#### PROBLEM TO WORK ON:
Write out, precisely and in full, each line of the material.

#### DATA SEGMENT:
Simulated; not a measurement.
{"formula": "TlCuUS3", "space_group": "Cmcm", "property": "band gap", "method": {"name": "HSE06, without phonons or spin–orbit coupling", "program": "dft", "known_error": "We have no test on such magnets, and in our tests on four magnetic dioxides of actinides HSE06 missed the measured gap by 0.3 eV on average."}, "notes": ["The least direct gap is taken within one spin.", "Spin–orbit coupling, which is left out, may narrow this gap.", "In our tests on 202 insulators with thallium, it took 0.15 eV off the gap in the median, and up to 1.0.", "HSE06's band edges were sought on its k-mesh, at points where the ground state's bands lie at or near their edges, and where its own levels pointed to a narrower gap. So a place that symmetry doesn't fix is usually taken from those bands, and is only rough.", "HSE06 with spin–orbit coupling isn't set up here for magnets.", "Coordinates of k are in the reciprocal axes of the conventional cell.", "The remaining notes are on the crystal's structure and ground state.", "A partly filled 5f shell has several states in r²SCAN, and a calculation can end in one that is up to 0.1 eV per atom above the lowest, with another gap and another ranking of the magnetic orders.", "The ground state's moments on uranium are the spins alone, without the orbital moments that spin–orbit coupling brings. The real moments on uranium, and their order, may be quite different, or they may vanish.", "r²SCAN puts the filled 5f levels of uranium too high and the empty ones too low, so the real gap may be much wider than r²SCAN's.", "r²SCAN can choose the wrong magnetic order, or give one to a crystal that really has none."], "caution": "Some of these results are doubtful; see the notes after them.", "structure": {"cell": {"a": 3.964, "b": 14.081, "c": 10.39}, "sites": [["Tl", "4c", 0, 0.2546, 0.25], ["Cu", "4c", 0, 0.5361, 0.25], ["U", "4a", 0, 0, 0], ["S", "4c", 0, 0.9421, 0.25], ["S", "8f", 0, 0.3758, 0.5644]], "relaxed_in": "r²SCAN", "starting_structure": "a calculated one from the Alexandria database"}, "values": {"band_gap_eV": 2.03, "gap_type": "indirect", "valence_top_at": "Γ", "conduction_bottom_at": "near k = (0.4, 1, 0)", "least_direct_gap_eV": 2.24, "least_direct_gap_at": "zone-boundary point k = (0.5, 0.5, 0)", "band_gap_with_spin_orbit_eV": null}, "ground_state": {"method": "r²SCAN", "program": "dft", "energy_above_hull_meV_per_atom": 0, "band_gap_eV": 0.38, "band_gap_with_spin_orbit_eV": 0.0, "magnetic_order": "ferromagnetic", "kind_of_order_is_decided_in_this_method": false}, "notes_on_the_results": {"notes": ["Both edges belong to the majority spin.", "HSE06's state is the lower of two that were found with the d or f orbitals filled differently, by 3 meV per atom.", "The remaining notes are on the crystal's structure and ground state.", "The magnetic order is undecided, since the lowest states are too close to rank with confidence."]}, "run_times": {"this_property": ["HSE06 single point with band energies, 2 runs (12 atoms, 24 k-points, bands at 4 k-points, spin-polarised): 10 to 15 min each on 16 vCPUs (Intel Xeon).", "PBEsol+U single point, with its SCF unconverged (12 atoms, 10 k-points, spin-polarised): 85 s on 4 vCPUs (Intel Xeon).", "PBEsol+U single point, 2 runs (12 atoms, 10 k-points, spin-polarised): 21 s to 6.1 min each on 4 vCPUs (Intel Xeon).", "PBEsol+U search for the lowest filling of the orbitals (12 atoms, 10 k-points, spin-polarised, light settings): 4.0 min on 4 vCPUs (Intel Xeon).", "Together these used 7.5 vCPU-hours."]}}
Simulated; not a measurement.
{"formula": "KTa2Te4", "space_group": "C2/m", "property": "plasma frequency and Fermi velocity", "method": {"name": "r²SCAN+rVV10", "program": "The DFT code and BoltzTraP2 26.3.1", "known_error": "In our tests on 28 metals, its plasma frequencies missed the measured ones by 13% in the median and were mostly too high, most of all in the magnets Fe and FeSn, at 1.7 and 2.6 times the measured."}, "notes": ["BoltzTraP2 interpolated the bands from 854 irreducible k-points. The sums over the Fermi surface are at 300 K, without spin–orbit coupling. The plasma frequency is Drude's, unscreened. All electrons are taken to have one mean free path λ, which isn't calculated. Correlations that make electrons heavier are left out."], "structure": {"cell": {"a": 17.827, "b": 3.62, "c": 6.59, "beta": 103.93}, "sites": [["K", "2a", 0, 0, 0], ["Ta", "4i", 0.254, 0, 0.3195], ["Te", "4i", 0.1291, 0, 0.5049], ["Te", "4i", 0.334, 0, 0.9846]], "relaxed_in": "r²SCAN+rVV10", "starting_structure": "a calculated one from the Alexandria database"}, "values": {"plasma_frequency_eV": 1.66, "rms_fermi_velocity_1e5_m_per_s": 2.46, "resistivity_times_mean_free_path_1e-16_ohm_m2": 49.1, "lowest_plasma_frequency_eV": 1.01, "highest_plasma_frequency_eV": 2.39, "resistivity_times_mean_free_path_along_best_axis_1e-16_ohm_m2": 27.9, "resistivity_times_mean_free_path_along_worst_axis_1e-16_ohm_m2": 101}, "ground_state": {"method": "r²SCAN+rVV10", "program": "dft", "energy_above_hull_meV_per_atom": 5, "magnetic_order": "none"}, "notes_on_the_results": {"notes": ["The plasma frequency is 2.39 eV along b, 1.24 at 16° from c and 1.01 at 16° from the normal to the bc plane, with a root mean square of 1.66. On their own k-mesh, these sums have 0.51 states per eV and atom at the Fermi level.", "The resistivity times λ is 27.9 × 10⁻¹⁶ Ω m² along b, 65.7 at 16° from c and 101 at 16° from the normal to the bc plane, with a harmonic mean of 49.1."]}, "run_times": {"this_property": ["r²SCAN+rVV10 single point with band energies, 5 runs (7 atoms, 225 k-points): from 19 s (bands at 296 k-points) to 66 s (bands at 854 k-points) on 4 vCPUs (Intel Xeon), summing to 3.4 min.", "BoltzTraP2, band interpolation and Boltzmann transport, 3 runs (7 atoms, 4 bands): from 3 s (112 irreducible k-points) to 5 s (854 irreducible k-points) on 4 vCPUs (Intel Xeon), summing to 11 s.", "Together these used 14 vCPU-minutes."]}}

#### SOLUTION TO THE PROBLEM:
Simulated; not a measurement.
{"formula": "TlCuUS3", "space_group": "Cmcm", "property": "band gap", "method": {"name": "HSE06, without phonons or spin–orbit coupling", "program": "dft", "known_error": "We have no test on such magnets, and in our tests on four magnetic dioxides of actinides HSE06 missed the measured gap by 0.3 eV on average."}, "notes": ["The least direct gap is taken within one spin.", "Spin–orbit coupling, which is left out, may narrow this gap.", "In our tests on 202 insulators with thallium, it took 0.15 eV off the gap in the median, and up to 1.0.", "HSE06's band edges were sought on its k-mesh, at points where the ground state's bands lie at or near their edges, and where its own levels pointed to a narrower gap. So a place that symmetry doesn't fix is usually taken from those bands, and is only rough.", "HSE06 with spin–orbit coupling isn't set up here for magnets.", "Coordinates of k are in the reciprocal axes of the conventional cell.", "The remaining notes are on the crystal's structure and ground state.", "A partly filled 5f shell has several states in r²SCAN, and a calculation can end in one that is up to 0.1 eV per atom above the lowest, with another gap and another ranking of the magnetic orders.", "The ground state's moments on uranium are the spins alone, without the orbital moments that spin–orbit coupling brings. The real moments on uranium, and their order, may be quite different, or they may vanish.", "r²SCAN puts the filled 5f levels of uranium too high and the empty ones too low, so the real gap may be much wider than r²SCAN's.", "r²SCAN can choose the wrong magnetic order, or give one to a crystal that really has none."], "caution": "Some of these results are doubtful; see the notes after them.", "structure": {"cell": {"a": 3.964, "b": 14.081, "c": 10.39}, "sites": [["Tl", "4c", 0, 0.2546, 0.25], ["Cu", "4c", 0, 0.5361, 0.25], ["U", "4a", 0, 0, 0], ["S", "4c", 0, 0.9421, 0.25], ["S", "8f", 0, 0.3758, 0.5644]], "relaxed_in": "r²SCAN", "starting_structure": "a calculated one from the Alexandria database"}, "values": {"band_gap_eV": 2.03, "gap_type": "indirect", "valence_top_at": "Γ", "conduction_bottom_at": "near k = (0.4, 1, 0)", "least_direct_gap_eV": 2.24, "least_direct_gap_at": "zone-boundary point k = (0.5, 0.5, 0)", "band_gap_with_spin_orbit_eV": null}, "ground_state": {"method": "r²SCAN", "program": "dft", "energy_above_hull_meV_per_atom": 0, "band_gap_eV": 0.38, "band_gap_with_spin_orbit_eV": 0.0, "magnetic_order": "ferromagnetic", "kind_of_order_is_decided_in_this_method": false}, "notes_on_the_results": {"notes": ["Both edges belong to the majority spin.", "HSE06's state is the lower of two that were found with the d or f orbitals filled differently, by 3 meV per atom.", "The remaining notes are on the crystal's structure and ground state.", "The magnetic order is undecided, since the lowest states are too close to rank with confidence."]}, "run_times": {"this_property": ["HSE06 single point with band energies, 2 runs (12 atoms, 24 k-points, bands at 4 k-points, spin-polarised): 10 to 15 min each on 16 vCPUs (Intel Xeon).", "PBEsol+U single point, with its SCF unconverged (12 atoms, 10 k-points, spin-polarised): 85 s on 4 vCPUs (Intel Xeon).", "PBEsol+U single point, 2 runs (12 atoms, 10 k-points, spin-polarised): 21 s to 6.1 min each on 4 vCPUs (Intel Xeon).", "PBEsol+U search for the lowest filling of the orbitals (12 atoms, 10 k-points, spin-polarised, light settings): 4.0 min on 4 vCPUs (Intel Xeon).", "Together these used 7.5 vCPU-hours."]}}
Simulated; not a measurement.
{"formula": "KTa2Te4", "space_group": "C2/m", "property": "plasma frequency and Fermi velocity", "method": {"name": "r²SCAN+rVV10", "program": "The DFT code and BoltzTraP2 26.3.1", "known_error": "In our tests on 28 metals, its plasma frequencies missed the measured ones by 13% in the median and were mostly too high, most of all in the magnets Fe and FeSn, at 1.7 and 2.6 times the measured."}, "notes": ["BoltzTraP2 interpolated the bands from 854 irreducible k-points. The sums over the Fermi surface are at 300 K, without spin–orbit coupling. The plasma frequency is Drude's, unscreened. All electrons are taken to have one mean free path λ, which isn't calculated. Correlations that make electrons heavier are left out."], "structure": {"cell": {"a": 17.827, "b": 3.62, "c": 6.59, "beta": 103.93}, "sites": [["K", "2a", 0, 0, 0], ["Ta", "4i", 0.254, 0, 0.3195], ["Te", "4i", 0.1291, 0, 0.5049], ["Te", "4i", 0.334, 0, 0.9846]], "relaxed_in": "r²SCAN+rVV10", "starting_structure": "a calculated one from the Alexandria database"}, "values": {"plasma_frequency_eV": 1.66, "rms_fermi_velocity_1e5_m_per_s": 2.46, "resistivity_times_mean_free_path_1e-16_ohm_m2": 49.1, "lowest_plasma_frequency_eV": 1.01, "highest_plasma_frequency_eV": 2.39, "resistivity_times_mean_free_path_along_best_axis_1e-16_ohm_m2": 27.9, "resistivity_times_mean_free_path_along_worst_axis_1e-16_ohm_m2": 101}, "ground_state": {"method": "r²SCAN+rVV10", "program": "dft", "energy_above_hull_meV_per_atom": 5, "magnetic_order": "none"}, "notes_on_the_results": {"notes": ["The plasma frequency is 2.39 eV along b, 1.24 at 16° from c and 1.01 at 16° from the normal to the bc plane, with a root mean square of 1.66. On their own k-mesh, these sums have 0.51 states per eV and atom at the Fermi level.", "The resistivity times λ is 27.9 × 10⁻¹⁶ Ω m² along b, 65.7 at 16° from c and 101 at 16° from the normal to the bc plane, with a harmonic mean of 49.1."]}, "run_times": {"this_property": ["r²SCAN+rVV10 single point with band energies, 5 runs (7 atoms, 225 k-points): from 19 s (bands at 296 k-points) to 66 s (bands at 854 k-points) on 4 vCPUs (Intel Xeon), summing to 3.4 min.", "BoltzTraP2, band interpolation and Boltzmann transport, 3 runs (7 atoms, 4 bands): from 3 s (112 irreducible k-points) to 5 s (854 irreducible k-points) on 4 vCPUs (Intel Xeon), summing to 11 s.", "Together these used 14 vCPU-minutes."]}}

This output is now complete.